The students had landed in detention for a variety of reasons, from skipping class to talking back to teachers. But this wasn’t your typical disciplinary session.
“I yelled at a teacher rudely because I didn’t feel like doing something,” admitted freshman Nicholas Tanguay. “When they tried to make me do it, I got angry and yelled at them.”
“Skipping class… added up tardies. Never actually getting in trouble, in trouble,” said sophomore Elsie Nelson-Walling.
And for freshman Wyatt Wells, “Playing video games in class… I found that one stupid. So I was like, I’m not sitting in the classroom for that.”
Instead, they chose a two-hour hike after school.
A counselor with a compass
Trundy came up with the idea after attending an outdoor education conference last fall. Inspired by the potential of nature to create space for growth, she launched the hike-as-detention experiment with hopes of turning punishment into reflection.
“My hope was that time in the woods… I could be a listener for them,” she said. “To pay back the time to the school and serve their consequence—but also receive more care and attention.”
The approach hasn’t been without pushback. Some parents have declined to let their kids participate, and Trundy has heard from critics who say a walk in the woods doesn’t sound like much of a punishment.
Still, she sees glimmers of success.
“I don’t think I have enough data yet that’s statistically relevant,” Trundy admitted. “But I have had kids join the club because of going on the hike—and that I feel really very happy about.”
That club is the school’s outdoor outing group, which Trundy also helps run.

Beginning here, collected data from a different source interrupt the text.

DFT results

r2SCAN meta-GGA gives a (11-20)-oriented film of SrIn2SnO6 (about 11 Å thick (on the ordered crystal's own axes)) a conduction band minimum below the vacuum level of 4.38 eV.
r2SCAN meta-GGA gives WIrNi4 (F-43m) a unit-cell parameter a of 6.539 Å, a density of 14.51 g/cm³, a mean nearest-neighbour distance of 2.445 Å and an average distance from Ir to its 16 nearest neighbors of 2.741 Å.
r2SCAN meta-GGA predicts that a neutral V_{Al} center in Ti7Al6 (No. 166) (52-atom cell) has a mean radial shift ⟨Δr⟩ of the defect's first neighbours (negative if inward) of -0.112 Å and a largest displacement magnitude among host-lattice atoms of 1.480 Å.
DD-RSH-CAM predicts that a neutral O vacancy (next to 4 Sc) in Sc3AuO6 (P-1) (30-atom cell) has a calculated widest band gap in the vicinity of the Fermi level of 3.541 eV and a calculated energy gap between occupied and unoccupied states of 3.541 eV.
optB88-vdW gives Si8GeCSn6 (Cm) (remark: doubtful: it includes the strain energy of another functional's geometry) an energy relative to the composition-weighted average of Si4GeSn3 and Si4CSn3 in their P3m1 forms of -3.614 meV atom⁻¹.
DFT-LDA gives a Cu_{Co} center in Mn2FeCoN4 (No. 82) (1 in 4) (remark: doubtful: it includes the strain energy of another functional's geometry) a substitution energy of 1.05 eV.
r2SCAN meta-GGA predicts that the (11-20) facet of O3-sodium cobalt oxide (5.8 Å film) (remark: doubtful: the run may have ended in a false, metastable or unconverged electronic or spin state) has a conduction band minimum below the vacuum level of 4.41 eV.
SG4 predicts that a (101)-oriented film of Th2Ge (about 12 Å thick, with Zn for the outermost Ge) has an E_vac − E_F of 3.08 eV.
GGA-PBEsol predicts that a neutral V_{Co} center in TiCo2Cu (No. 123) (32-atom cell, from the pure elements) has a ΔE_f of 1.58 eV.
HSE06 hybrid DFT predicts that CoRh4PtNi2 (No. 8) (remark: doubtful: it includes the strain energy of another functional's geometry) has an energy relative to the composition-weighted average of Co5PtNi2 and Rh5PtNi2 in their Cm forms of -40.00 meV atom⁻¹.
r2SCAN meta-GGA gives the (010) facet of HfNiP (No. 62) (3.7 Å film) a mean nearest-neighbour distance of 2.348 Å, a film thickness measured between the outermost atomic centers of 2.150 Å and a smallest interatomic separation of 2.239 Å.
r2SCAN meta-GGA gives the (100) facet of YScAs (No. 129) (4.1 Å film) an E_surf of 1.19 J/m2.
HSEsol predicts that the (10-11) facet of Pd2Ni2Zn3 (No. 166) (3.5 Å film) has an E_vac − E_F of 4.25 eV.
HSE06 hybrid DFT predicts that the (010) facet of Au2GaSn2 (No. 36) (13.0 Å film) has an E_vac − E_F of 4.22 eV.
vdW-DF2 predicts that AgZnCdGaTe4 (No. 6) has a Debye characteristic temperature from elastic data of 149.1 K.
GAM gives Ca3Au2Zn2Sb4 (No. 164) a density of electronic states g(E) within roughly 0.4 eV on either side of the Fermi level of 0.167 states/eV per atom.
PET-OMat-S (machine-learned potential) gives the (001) facet of Co2Ni (No. 141) (10.3 Å film) an E_surf of 2.46 J/m2.
GGA-PBEsol predicts that the (11-20) surface of YNiAl4Ge2 (R-3m) (6.1 Å film) has a density of electronic states g(E) within roughly 0.2 eV on either side of the Fermi level of 0.431 states/eV per atom.
GGA-PBEsol predicts that a neutral Vac_{Mg} center (8-fold site) in Mg3VRh4 (No. 123) (32-atom cell, from the pure elements) has a ΔE_f of 3.40 eV.
SCAN+rVV10 gives Ca3MgLa2Pt4 (No. 21) a density of electronic states g(E) within roughly 0.4 eV on either side of the Fermi level of 0.545 states/eV per atom and an energy relative to the composition-weighted average of Mg2LaPt2 and Ca2LaPt2 in their I4/mmm forms of 10.20 meV atom⁻¹.
HSE06 hybrid DFT gives the (100) facet of iron(II) sulphate (No. 31) (5.9 Å film) (remark: not the ground state) a magnetic moment of 0.67 Bohr magnetons per atom.
GGA-PBEsol gives the (110) facet of Ta3V (No. 225) (6.8 Å film) an E_vac − E_F of 4.87 eV.
GGA-PBEsol gives Pb substituting for Ge in chalcopyrite ZnGeAs2 (I-42d) (1 in 10) a substitution energy of 0.73 eV.
r2SCAN meta-GGA predicts that substitutional vanadium on the W site in tungsten diarsenide (No. 12) (1 in 12) has a density of electronic states g(E) within roughly 0.4 eV on either side of the Fermi level of 0.400 states/eV per atom.
r2SCAN meta-GGA gives a Si_{Au} center in NbAu2 (No. 191) (1 in 18) a density of electronic states g(E) within roughly 0.4 eV on either side of the Fermi level of 0.526 states/eV per atom.
HSE06 hybrid DFT gives ordered Sn0.3Ge0.3Si0.4 (No. 44) a calculated E_gap of 0.48 eV.
HSE12s gives TiNb4Ge3 (No. 140) a density of electronic states g(E) within roughly 0.4 eV on either side of the Fermi level of 0.492 states/eV per atom.
rev-vdW-DF2 gives Zn substituting for Ag in AgCu3 (P4/mmm) (12.5% Zn) a density of electronic states g(E) within roughly 0.4 eV on either side of the Fermi level of 0.274 states/eV per atom.
r2SCAN meta-GGA gives the (110) surface of Zr2Co3Si4 (Cmce) (7.2 Å film) an E_surf of 2.32 J/m2.
r2SCAN meta-GGA gives orthorhombic CsPbBr3 (Pnma) a formation energy of -1.62 eV per atom.
GGA-PBEsol predicts that the (110) surface of Fe5PtPd3Ni (P4mm) (7.5 Å film) has a calculated E_gap of 0.00 eV.
r²SCAN+SOC gives Zr3RuZn2 (No. 123) a density of electronic states g(E) within roughly 0.4 eV on either side of the Fermi level of 0.477 states/eV per atom.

From consequence to connection
Wyatt Wells, the gamer turned hiker, said he’s been on six or seven detention hikes this school year. The most recent one, however, wasn’t mandatory.

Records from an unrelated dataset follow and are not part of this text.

First-principles data

We ran rVV10 on In₂NP [No. 187] (remark: without LO-TO splitting) and found that its highest optical phonon frequency at Γ is 448 cm-1.
We ran PET-OMat-S (machine-learned potential) on CoMgO₂ [No. 156] (remark: not the ground state; without LO-TO splitting) and found that its highest optical phonon frequency at Γ is 511 cm-1.
We ran PET-OMat-S (machine-learned potential) on Ag₂Co₃Tm [No. 191] (remark: without LO-TO splitting) and found that its highest optical phonon frequency at Γ is 261 cm-1.
When ordered GaP₀.₅As₀.₅ [No. 160] (at the lattice parameters of In₂PAs) is calculated with PBEsol (remark: without LO-TO splitting), the highest optical phonon frequency at Γ is 281 cm-1.
When ordered Mg₀.₅Zn₀.₅O [No. 115] (sheared by +1.8% between the [110] and [001] axes) is calculated with PBEsol (remark: without LO-TO splitting), the highest optical phonon frequency at Γ is 603 cm-1.
When half-Heusler LuNiSb [F-43m] is calculated with AM05 (remark: without LO-TO splitting), the highest optical phonon frequency at Γ is 213 cm-1.
We ran rVV10 on Ge₂Au₂Te₅ [No. 164] (remark: without LO-TO splitting) and found that its highest optical phonon frequency at Γ is 141 cm-1.
When ordered Sn₀.₅Ge₀.₅O₂ [No. 65] (ε_[100] = +0.5%, uniaxial) is calculated with PBE (remark: without LO-TO splitting), the highest optical phonon frequency at Γ is 740 cm-1.
When TiSi (titanium monosilicide) [No. 129] is calculated with r2SCAN (remark: without LO-TO splitting), the highest optical phonon frequency at Γ is 282 cm-1.
When ordered Zn₀.₅Hg₀.₅S₀.₅Se₀.₅ [No. 160] is calculated with Stillinger-Weber (force field) (remark: without LO-TO splitting), the highest optical phonon frequency at Γ is 409 cm-1.
We ran LDA on CaF2-type cobalt disilicide (remark: without LO-TO splitting) and found that its highest optical phonon frequency at Γ is 349 cm-1.
As measured, Cu2O (Pn-3m) has a highest zone-centre phonon of 79 meV, or 637 cm⁻¹ (Γ4- (Γ15-) mode). When Cu2O [Pn-3m] is calculated with r2SCAN (remark: without LO-TO splitting), the highest optical phonon frequency at Γ is 654 cm-1.
When ordered Ga₀.₈Al₀.₂N [No. 160] is calculated with SevenNet-0+D3(BJ) (machine-learned potential) (remark: without LO-TO splitting), the highest optical phonon frequency at Γ is 739 cm-1.
We ran PET-OMAD-S (machine-learned potential) on Hf₃Si₅C₄Ge₄ [No. 6] (remark: without LO-TO splitting) and found that its highest optical phonon frequency at Γ is 899 cm-1.
We ran PBE on LaTiO2Se [P4/mmm] (remark: without LO-TO splitting) and found that its highest optical phonon frequency at Γ is 385 cm-1.
We ran PBE on Al2PAs [P3m1] (remark: without LO-TO splitting) and found that its highest optical phonon frequency at Γ is 404 cm-1.
We ran PET-MAD-S 1.6 (machine-learned potential) on ordered Hf₀.₅Ti₀.₅C [No. 123] (remark: without LO-TO splitting) and found that its highest optical phonon frequency at Γ is 640 cm-1.
When Al₃PAsSb [No. 156] is calculated with PBEsol (remark: without LO-TO splitting), the highest optical phonon frequency at Γ is 425 cm-1.
When ZnCd₄MgS₆ [No. 156] is calculated with PET-MAD-S 1.6 (machine-learned potential) (remark: without LO-TO splitting), the highest optical phonon frequency at Γ is 384 cm-1.
When ordered Hg₀.₅Zn₀.₅S₀.₅Te₀.₅ [No. 156] is calculated with PBEsol (remark: without LO-TO splitting), the highest optical phonon frequency at Γ is 290 cm-1.
In the lab, CdS (F-43m) shows a highest zone-centre phonon of 246 cm⁻¹ (film, 4.1 nm, 100 K, in situ resonant Raman). When zinc blende cadmium sulfide [No. 216] is calculated with PBE+D3(BJ) (remark: without LO-TO splitting), the highest optical phonon frequency at Γ is 233 cm-1.
We ran MACE-MPA-0 (machine-learned potential) on H2HgSnO4 [Pmc21] (remark: without LO-TO splitting) and found that its highest optical phonon frequency at Γ is 2867 cm-1.
We ran MACE-MPA-0 (machine-learned potential) on PdTe₂ (palladium ditelluride) [No. 164] (under an applied pressure of 1.5 GPa) (remark: without LO-TO splitting) and found that its highest optical phonon frequency at Γ is 157 cm-1.
We ran PET-OMAD-S (machine-learned potential) on AuSrSi₃ [No. 107] (biaxially strained by +1.5% in the (001) plane) (remark: without LO-TO splitting) and found that its highest optical phonon frequency at Γ is 360 cm-1.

“I haven’t gotten detention in three months now, since the new year,” he said. “I told my mom I was not getting any more detentions.”
Sophomore Sona Kipoy doesn’t have a disciplinary record but joins the hikes regularly anyway. Born in the Democratic Republic of the Congo, she’s a new Mainer who says her ten hikes this year have helped her feel more grounded.
“So you can just find yourself… yeah, I guess finding yourself in a forest is easier than in the city,” Kipoy reflected.
About halfway through the hike, the group pauses for a snack. Trundy reads a poem aloud, inviting her students to notice the changes around them:
“The swelling buds and little blossoms make a new softness in the light that is visible all the way here… the trees, the hills that were stark in the old cold become now tender, and time changes.”
For Nicholas Tanguay, the trail provides more than just an alternative to a desk.
“It makes me have to walk. It makes you breathe heavily, obviously, and it feels like an accomplishment, almost,” he said. “Maybe it’s also good for people’s mental health. If you’ve had a bad day, the option to do this means you have to dread detention less.”
Next steps
Trundy plans to continue the program in the fall and is eager to see what growth the next school year might bring.
“I’m so curious if some of the freshmen that I’ve started hiking with this year… are they still hiking with me when they’re seniors? Or are they hiking in outing club like these students?” she said. “I could see leadership potential in a lot of them.”
If nothing else, the trail has become a place where students and their stories are allowed to unfold at their own pace.